Just when we thought the Australian construction industry is at its best, the stock market crashes. Not just the usual crash, but a significant fall that, if continues to persist, can mean a shaky year for construction companies. Construction is Australia’s 3rd largest industry, employing about 9% of the workforce, but houses keep getting more expensive by the year. Demand for housing is ever present, but then comes the question of timing: buy now or buy later?


The Age Challenge

According to Australia Health 20181, life expectancy for those born in 2016 is 80.4 years for boys and 84.6 years for girls.
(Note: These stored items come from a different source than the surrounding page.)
Calculated properties

underdense amorphous InGaZnO4 of density 5.53 g/cm³, In atom (with a share of the trapped electrons; neighbours O at 2.11, 2.25, 2.34 and 2.50 Å; nearest metal In at 3.25 Å; 2.19 Å from the defect) at an O vacancy (charge 0; the missing O was bonded to 1 In, 1 Ga and 1 Zn; nearest metals Zn at 2.2 Å, In at 2.2 Å, Ga at 2.6 Å, Zn at 3.2 Å and Zn at 3.3 Å) by LAK ΔSCF on r2SCAN geometries (remark: not checked against measurements; a learned potential made the glass; it may ionize in a larger cell) => core-level In 3d binding-energy shift (relative to its element's mean in the defect-free film) -1.30 eV
In2O3 with an amorphous structure, In atom (neighbours O at 2.11, 2.13, 2.13, 2.20 and 2.27 Å; nearest metal In at 3.19 Å; 2.39 Å from the defect) at an O vacancy (charge +2; the missing O was bonded to 4 In; nearest metals In at 2.2 Å, In at 2.4 Å, In at 2.4 Å, In at 2.7 Å and In at 4.0 Å) by HSE06 ΔSCF on r2SCAN geometries (remark: not checked against measurements; a learned potential made the glass; without the cell's charged background, about 0.2 eV higher per unit of positive charge) => core-level In 3d binding-energy shift (relative to its element's mean in the defect-free film) 0.26 eV
a-InGaZnO (In:Ga:Zn = 3:1:2), metal atom (of those within 4 Å) whose 1s level changes most at an O vacancy (charge +2) by r2SCAN ΔSCF (remark: not checked against measurements; a learned potential made the glass; without the cell's charged background, about 0.2 eV higher per unit of positive charge; some sites include a lasting rearrangement of the glass) => core-level In 3d binding-energy shift (relative to its element's mean in the defect-free film, mean over 12 sites where that is In) 0.49 eV, core-level In 3d binding-energy shift (relative to its element's mean in the defect-free film, lowest of 12 sites where that is In) -0.03 eV, core-level In 3d binding-energy shift (relative to its element's mean in the defect-free film, highest of 12 sites where that is In) 0.84 eV, core-level In 3d binding-energy shift (relative to its element's mean in the defect-free film, mean over the 4 sites where it's bonded to 4 O) 0.65 eV, core-level In 3d binding-energy shift (relative to its element's mean in the defect-free film, mean over the 8 sites where it's bonded to 5 O) 0.40 eV, core-level Zn 2p binding-energy shift (relative to its element's mean in the defect-free film, mean over 9 sites where that is Zn) 0.60 eV
a-InGaZnO (In:Ga:Zn = 1:1:2), In atom (with a share of the trapped electrons; neighbours O at 2.16, 2.19 and 2.20 Å; nearest metal Zn at 2.75 Å; 3.31 Å from the defect) at interstitial H (charge -1; as a hydroxyl; nearest metals Zn at 2.4 Å, Zn at 2.5 Å, Zn at 2.6 Å, In at 2.8 Å and Zn at 3.1 Å) by HSE06 ΔSCF on r2SCAN geometries (remark: not checked against measurements; a learned potential made the glass; it may ionize in a larger cell; metals trap two of the electrons, and in HSE06 such forms are almost never as stable as charge +1; without the cell's charged background, about 0.2 eV higher per unit of positive charge) => core-level In 3d binding-energy shift (relative to its element's mean in the defect-free film) -1.14 eV
amorphous In-Ga-Zn oxide (In:Ga:Zn = 5:1:6), In atom (with a share of the trapped electrons; neighbours O at 2.08, 2.12 and 2.17 Å; nearest metal Zn at 2.58 Å; 1.5 Å from the defect) at an O vacancy (charge 0; the missing O was bonded to 1 In and 3 Zn; nearest metals In at 1.5 Å, Zn at 1.8 Å, Zn at 1.9 Å, Zn at 2.6 Å and Zn at 3.0 Å) by HSE06 ΔSCF on r2SCAN geometries (remark: not checked against measurements; a learned potential made the glass) => core-level In 3d binding-energy shift (relative to its element's mean in the defect-free film) -0.29 eV
a-InGaZnO (In:Ga:Zn = 10:1:1), In atom (neighbours O at 2.08, 2.11, 2.21, 2.23 and 2.43 Å; H at 1.87 Å; nearest metal In at 3.11 Å; 1.87 Å from the defect) at interstitial H (charge -1; as H on metal; nearest metals In at 1.9 Å, In at 2.2 Å, In at 2.6 Å, In at 3.2 Å and In at 3.3 Å) by LAK ΔSCF on r2SCAN geometries (remark: not checked against measurements; a learned potential made the glass; usually not the lowest form at this charge; without the cell's charged background, about 0.2 eV higher per unit of positive charge) => core-level In 3d binding-energy shift (relative to its element's mean in the defect-free film) -0.20 eV
a-InGaZnO (In:Ga:Zn = 4:2:3), In atom (with a share of the trapped electrons; neighbours O at 2.10, 2.11 and 2.16 Å; nearest metal Zn at 2.65 Å; 2.86 Å from the defect) at interstitial H (charge -1; as a hydroxyl; nearest metals In at 2.6 Å, In at 2.8 Å, Zn at 2.8 Å, In at 2.9 Å and Zn at 3.0 Å) by LAK ΔSCF on r2SCAN geometries (remark: not checked against measurements; a learned potential made the glass; it may ionize in a larger cell; metals trap two of the electrons, and in HSE06 such forms are almost never as stable as charge +1; without the cell's charged background, about 0.2 eV higher per unit of positive charge) => core-level In 3d binding-energy shift (relative to its element's mean in the defect-free film) -0.89 eV
a-InGaZnO (In:Ga:Zn = 5:1:3), In atom (neighbours O at 2.09, 2.10, 2.18, 2.27, 2.33 and 2.40 Å; nearest metal Zn at 3.08 Å), quenched structure 4, no defects by HSE06 ΔSCF on r2SCAN geometries (remark: not checked against measurements; a learned potential made the glass) => core-level In 3d binding-energy shift (relative to its element's mean in the defect-free film) -0.25 eV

That equates to greater demand for accommodation for senior people in the future–a challenge to builders and designers to create age-friendly spaces and more affordable housing. Not too mention that houses that can outlive the occupants and can be passed on to the next generation will never go out of buyers.


Material Choices

When you ask Aussies what kind material they want for their house, brick is no doubt the leader. Brick companies readily took on the task of providing products that can fit the demand for contemporary design–color variations, textures, and brick material (glass bricks, anyone?). The construction industry, particularly the part that services majority of homeowners, know the advantage of a brick house in terms of maintenance, durability, and safety. Choosing materials wisely remains to be a key factor in keeping construction companies afloat.


Real Estate Costs

Owning a house in Australia is expensive enough, but the gap between housing costs and purchasing power seem to be an impossible space to fill these days. Interest rates may have lowered, but future homeowners are even more hesitant to close a deal. When you see real estate postings that omit house costs, it makes you think that agents might be trying to avoid underquoting, which raises more doubt if it’s the right time to make a purchase. This affects the construction industry, especially in terms of workforce management. How many staff can you afford to keep? Is outsourcing a worthy option?

Flexibility is becoming an important skill in navigating through economic turbulence. The ability to adapt and decide base on priorities can be a driving force for your company’s survival. Whichever way the construction industry goes, it’s going to be an endurance test for all.